◆ **Your task**
The answer must be every line of the data that holds the word "compound".

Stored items
= = = = =

Calculated properties

| Crystal | Symmetry | System | Method | Result |
|---|---|---|---|---|
| Cr3Si-type PtTi3 | - | Ta at the Ti position (TaTi), sublattice concentration 1/24 | optPBE-vdW | mean density of states in a window of roughly ±0.4 eV centred on E_F 1.209 states/eV per atom |
| MoW3GeSi7 | Imm2, No. 44 | Zr at the W position (ZrW) (next to 1 Ge and 9 Si), sublattice concentration 1/9 | HSE12s | mean density of states in a window of roughly ±0.4 eV centred on E_F 0.171 states/eV per atom |
| Hf4AuC2S | P-6m2 | - | AM05 | mean density of states in a window of roughly ±0.4 eV centred on E_F 0.428 states/eV per atom |
| Al7RhRu6 | P4/mmm, No. 123 | - | DFT-r2SCAN | mean density of states in a window of roughly ±0.4 eV centred on E_F 0.656 states/eV per atom; isotropic shear modulus μ (Hill approximation) 118.0 GPa; VRH-averaged elastic modulus E 300.4 GPa; C11 353.4 GPa; C12 153.9 GPa; C13 152.7 GPa |
| Ni2TeSe3 | - | sheet | r2SCAN+rVV10 | mean density of states in a window of roughly ±0.4 eV centred on E_F 0.447 states/eV per atom |
| TaIrSi | Pnma | - | DFT-PBEsol | mean density of states in a window of roughly ±0.4 eV centred on E_F 0.314 states/eV per atom |
| AuPt3La4 | Pmm2, No. 25 | neutral Pt antisite on the La site (PtLa) (next to 7 Pt), 32-atom host supercell | DFT-r2SCAN | mean density of states in a window of roughly ±0.4 eV centred on E_F 0.687 states/eV per atom |
| SnGe3 | R-3m | - | DFT-HSE06 | mean density of states in a window of roughly ±0.4 eV centred on E_F 0.042 states/eV per atom |
| YCu6O8Cl | Fm-3m | - | SG4 | mean density of states in a window of roughly ±0.4 eV centred on E_F 0.478 states/eV per atom |
| Co6Mn5Si | Immm, No. 71 | neutral interstitial O (O_{i}), 24-atom host supercell | DFT-HSE06 | mean density of states in a window of roughly ±0.4 eV centred on E_F 0.296 states/eV per atom; spin polarisation in the vicinity of the Fermi level -7.94 %; total spin magnetic moment of the cell 50.01 Bohr magnetons; maximum atom-resolved spin moment 3.657 Bohr magnetons |
| Ni4Co2La3 | C2/m, No. 12 | Y at the La position (YLa) (site 2 of 2), sublattice concentration 1/9 | r2SCAN+rVV10+SOC | mean density of states in a window of roughly ±0.4 eV centred on E_F 0.807 states/eV per atom |
| AlPdSrBa | R3m, No. 160 | - | rev-vdW-DF2 | mean density of states in a window of roughly ±0.4 eV centred on E_F 0.879 states/eV per atom |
compound; case; method; remark; energy of the vertical -2 → -1 charge transition level measured from the valence band edge of amorphous ZrO2 [eV]; ionic relaxation energy in charge state -1 after a vertical transition from charge state -2 [eV]; mass-weighted atomic displacement on charge capture or emission, ΔQ (-1/-2) [amu^½ Å]
oxygen vacancy (V_O) close to the interface between amorphous ZrO2 and amorphous Al2O3; 3-coordinated site (all Zr) in amorphous ZrO2, 4.2 Å away from interface 1; HSE06; "one site in one model; the glass itself may hold the carrier; this method missed its lab check"; 4.04; 0.75; 3.3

Computed values

[r2SCAN meta-GGA] NbS (Cm): calculated Eg = 0.00 eV
[GGA-PBEsol] zinc-blende MgSe, +1.5% equibiaxial strain in (001): calculated Eg = 2.42 eV [experiment: unstrained MgSe (zincblende, F-43m): band gap = 4.0 eV]
[HSE06 hybrid DFT] CNVW3 (Imm2), (010) plane strained biaxially by +3%, remaining dimensions unchanged: calculated Eg = 0.00 eV
[HSE03] La2VAsO8 (I-4m2): calculated Eg = 4.78 eV
[HSE06 hybrid DFT] Au2BrCs3 (P4/mmm): calculated Eg = 2.02 eV
[GGA-PBEsol] AlNTi3 (Pm-3m): calculated Eg = 0.00 eV
[HSE06 hybrid DFT] ordered Zn0.2Cd0.8S0.2Se0.2Te0.6 (Cm), lattice parameters set to Mg4ZnSSeTe3 values: calculated Eg = 1.41 eV
[HSE06 hybrid DFT] ordered K0.5Rb0.5GaTe2 (I422): calculated Eg = 1.57 eV
[HISS] HfN6Ti3Zr2 (C2/m): calculated Eg = 0.00 eV
[HSE06 hybrid DFT] LiPbRhTi (F-43m): calculated Eg = 1.44 eV
[GGA-PBEsol] ordered AgIn0.5Ga0.5SeTe (C2), +3% equibiaxial strain in (001) (remark: doubtful: the gap is so narrow that the bands may be crossed or inverted): calculated Eg = 0.02 eV
[HSE06 hybrid DFT] double perovskite CaF6He2Zr: calculated Eg = 9.25 eV
[HSE06 hybrid DFT] ScCuO2 (C2/m): calculated Eg = 3.67 eV [experiment: ScCuO2 (phase not stated): band gap = 3.5 eV]
[HISS] Sc2AsTe (P63/mmc): calculated Eg = 0.00 eV
[HSE06 hybrid DFT] MoRuTaV (P4mm), (100) plane strained biaxially by +1.5%, remaining dimensions unchanged: calculated Eg = 0.00 eV
[rMS-RPBEl] SrCdCu4O6 (Pmm2), +3.6% biaxial strain in the (001) plane, other dimensions held: calculated Eg = 0.00 eV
ferberite (FeWO4) [P2/c] / MACE-MPA-0 (machine-learned potential) / volume per atom 12.1 A^3/atom; vs experiment: volume = 11.66 Å³/atom (diffraction)
rhombohedral Al1 B3 N4 [R3m] / DFT-r2SCAN / volume per atom 7.0 A^3/atom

Computed values

SrLaPd4In2 (P-6m2) by r2SCAN → ⟨q<sub>Bader</sub>⟩(Sr) 1.39 e, ⟨q<sub>Bader</sub>⟩(La) 1.56 e, ⟨q<sub>Bader</sub>⟩(Pd) -0.87 e, ⟨q<sub>Bader</sub>⟩(In) 0.26 e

First-principles data

| compound | space group | method | cell volume per atom [Å³ per atom] |
|---|---|---|---|
| tetragonal MnCoNi | I4mm | MEAM (force field) | 11.4 |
Simulation summary

rhodium (Fm3̄m), Rh-site Ni impurity at the 60° dislocation (b = 1/2⟨110⟩), Burgers vector 1/2⟨110⟩, line along ⟨110⟩, glide plane (111), one defect per 8.0 Å of line by PBEsol -> Ni nearest-neighbour distance at the dislocation core 2.5 Å, Loewdin partial charge of the nickel atom at the dislocation core 0.41 e, distance of the lowest-energy site from the dislocation core centre 3.0 Å, excess Voronoi volume of its most stable site in the clean dislocation core -2.5 %
Cu (Fm-3m), Ni on Cu's site at the 1/2⟨110⟩ edge dislocation, Burgers vector 1/2⟨110⟩, line along ⟨112⟩, glide plane (111), one defect per 8.7 Å of line by PBEsol -> Ni nearest-neighbour distance at the dislocation core 2.43 Å, Loewdin partial charge of the nickel atom at the dislocation core 0.00 e, distance of the lowest-energy site from the dislocation core centre 5.6 Å, excess Voronoi volume of its most stable site in the clean dislocation core -2.6 %
silicon (Fd3̄m), Ni_Si at a Lomer edge dislocation, Burgers vector 1/2⟨110⟩, line along ⟨110⟩, glide plane (001), core structure: 5/7 ring, one defect per 15.4 Å of line by r2SCAN (remark: the crystal between the cell's cores is strongly sheared) -> shortest bond length of Ni at the dislocation core in the 0 charge state 2.18 Å, Löwdin atomic charge of Ni at the dislocation core (defect charge state 0) 0.53 e, distance of the lowest-energy site from the dislocation core centre, charge state 0 8.5 Å, excess Voronoi volume of its most stable site in the clean dislocation core, for charge state 0 1.3 %
an extra Ni atom in amorphous Si3N4, charge +1, mean over cells' lowest sites by r2SCAN (remark: this method missed its lab check; a learned potential made the glass; the guest binds to a flaw of the glass in some cells) -> first-neighbour distance of the Ni atom 1.96 Å
gallium phosphide (F4̄3m), Ni interstitial at the P-core 30° Shockley partial dislocation, Burgers vector 1/6⟨112⟩, line along ⟨110⟩, glide plane (111), core structure: glide set, with its core atoms paired along the line, one defect per 15.4 Å of line by r2SCAN -> shortest interatomic distance from Ni in the bulk crystal (charge state 0) 2.26 Å, q_Löwdin(Ni), bulk, defect charge 0 0.52 e, relaxation volume in the bulk, charge state 0 6.0 Å³
nickel interstitial in amorphous Al₂O₃, charge +1, mean over cells' lowest sites by r2SCAN (remark: this method missed its lab check; a learned potential made the glass) -> first-neighbour distance of the Ni atom 1.94 Å
ruthenium aluminide (Pm3̄m), Ni substituting for Al at the (110) antiphase boundary, with a shift of 1/2[1-11], after sliding sideways from the ideal structure by r2SCAN -> nearest-neighbor distance of Ni on the site nearest the fault plane 2.553 Å, distance between Ni and its closest neighboring atom, far from the fault 2.546 Å, relaxation volume far from the fault -2.3 Å³
an extra Ni atom in hydrogenated amorphous silicon nitride (SiN:H) with 20% H, charge +3, mean over cells' lowest sites by r2SCAN (remark: this method missed its lab check; the glass is a bond-switching model; charge or spin leaves the guest in some cells; the guest binds to a flaw of the glass in some cells) -> first-neighbour distance of the Ni atom 1.71 Å
aluminum (Fm3̄m), substitutional Ni on the Al site at the maximum of the generalized stacking fault energy (GSFE) curve for 1/6[112̄] slip on the (111) plane by r2SCAN -> nearest-neighbor distance of Ni on the site nearest the fault plane 2.591 Å, distance between Ni and its closest neighboring atom, far from the fault 2.74 Å, relaxation volume far from the fault -8.9 Å³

= = = = =

◆ **Solution below**
compound; case; method; remark; energy of the vertical -2 → -1 charge transition level measured from the valence band edge of amorphous ZrO2 [eV]; ionic relaxation energy in charge state -1 after a vertical transition from charge state -2 [eV]; mass-weighted atomic displacement on charge capture or emission, ΔQ (-1/-2) [amu^½ Å]
| compound | space group | method | cell volume per atom [Å³ per atom] |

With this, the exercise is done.